Another command exists for doing what git-repack with all those options did, and that is git-gc --aggressive. It throws away all the old deltas and computes new ones from scratch. However, according to Linus, the --aggressive option does a very poor job of repacking. He also mentions that the command may be removed from the documentation.
Understanding Git
Again, I would like to explain Git's packing heuristics but to explain it properly, I would first have to explain about delta encoding and delta chains. Furthermore, about the only person who knows Git's packing heuristics in detail is Linus himself. Although I already have a general understanding of the heuristics, there is a lot of details that still throws me off.

3 Comments
Anonymous June 8, 2008 at 22:54
--aggressive doesn't do a BAD job, it just does a STANDARD job, and if you've generated a pack with high-compression options, it will throw that away and re-do it using standard compression, which can be annoying.
As for the depth and window options, http://vcscompare.blogspot.com/ has some useful benchmarks. Basically, past 100 or so, you get severely diminishing returns, and there's no real need to take depth past 50. Which is good because that affects decompression time.
Briefly, git builds a list of objects clustered by a similarity heuristic. Then it compares each file against the previous "window" files to see how large the delta is, and stores the smallest one.

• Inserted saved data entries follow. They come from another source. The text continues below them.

Relaxed surfaces of TiGeSi (Cmcm)

Miller indices refer to the conventional cell with roughly a = 3.6 Å, b = 14.1 Å, c = 3.6 Å. A slab's termination, or an adsorbate's site, needn't be the most stable one. Unless it was free, the lattice is the bulk crystal's, which may come from another functional.

A (010) slab with O added as an adsorbate (Ge8OSi8Ti8), relaxed in RPBE with the first 16 atoms held:
25
Lattice="3.6242 3.6586 0 -3.6242 3.6586 0 0 0 27.0765" pbc="T T F"
Ge 0 0.915 6.143
Ge 0 4.573 6.143
Ti -1.812 2.744 6.756
Ti 1.812 2.744 6.756
Si 0 2.744 8.735
Si -1.812 4.573 8.737
Si 1.812 4.573 8.737
Si 0 6.403 8.735
Ti 0 0.915 10.759
Ti 0 4.573 10.759
Ge -1.812 2.744 11.365
Ge 1.812 2.744 11.365
Ge -1.812 4.573 13.212
Ge 1.812 4.573 13.212
Ti 0 2.744 13.817
Ti 0 6.403 13.817
Si -1.847 2.744 15.763
Si -0.008 0.923 15.853
Si 1.815 2.744 15.884
Si -0.008 4.564 15.853
Ti -1.857 4.219 17.874
Ti 1.768 4.928 17.874
Ge -0.455 6.403 18.34
Ge 0.513 2.744 18.578
O -1.385 2.744 19.132

A (010) slab with O added as an adsorbate (Ge8OSi8Ti8), relaxed in RPBE with the first 16 atoms held:
25
Lattice="3.6242 3.6586 0 -3.6242 3.6586 0 0 0 27.0765" pbc="T T F"
Ge 0 0.915 6.143
Ge 0 4.573 6.143
Ti -1.812 2.744 6.756
Ti 1.812 2.744 6.756
Si 0 2.744 8.735
Si -1.812 4.573 8.737
Si 1.812 4.573 8.737
Si 0 6.403 8.735
Ti 0 0.915 10.759
Ti 0 4.573 10.759
Ge -1.812 2.744 11.365
Ge 1.812 2.744 11.365
Ge -1.812 4.573 13.212
Ge 1.812 4.573 13.212
Ti 0 2.744 13.817
Ti 0 6.403 13.817
Si 0 0.914 15.841
Si -1.812 2.742 15.762
Si 0 4.572 15.841
Si 1.812 2.743 15.879
Ti -1.812 4.176 17.898
Ti 1.812 4.966 17.9
Ge 0.517 2.741 18.396
Ge -0.517 6.4 18.396
O -1.812 2.741 19.194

The file chosen to delta against may itself be stored delta-encoded, so when unpacking, you have to chase down the entire chain until you get to a file that's stored directly. This can make unpacking slow, so there's a limit on the maximum length of the chains, set by the --depth option.
Pieter June 9, 2008 at 07:17
Why is the Django repository on github ( http://github.com/tswicegood/django/tree ) only 19 MB? That one has 7391 revisions.
Did you tell git-svn to use branches and tags? (git-svn -s)? Otherwis you will get a really big repository, and especially working tree, with all the branches in it.
I think 320MB is a bit big for such a small project with only 7000 revisions, unless they put something like images in it (like the Webkit repo has). These must have been removed from the github repository then.
Ryan Coyner June 9, 2008 at 09:34
@Anonymous - Great find on the benchmark. I knew that there were diminishing returns, but didn't realize it was that severe.
@Pieter - Yes, I did use branches and tags. The 320MB is the entire repository, including branches and tags. If it was just the trunk, it would be significantly smaller like you said.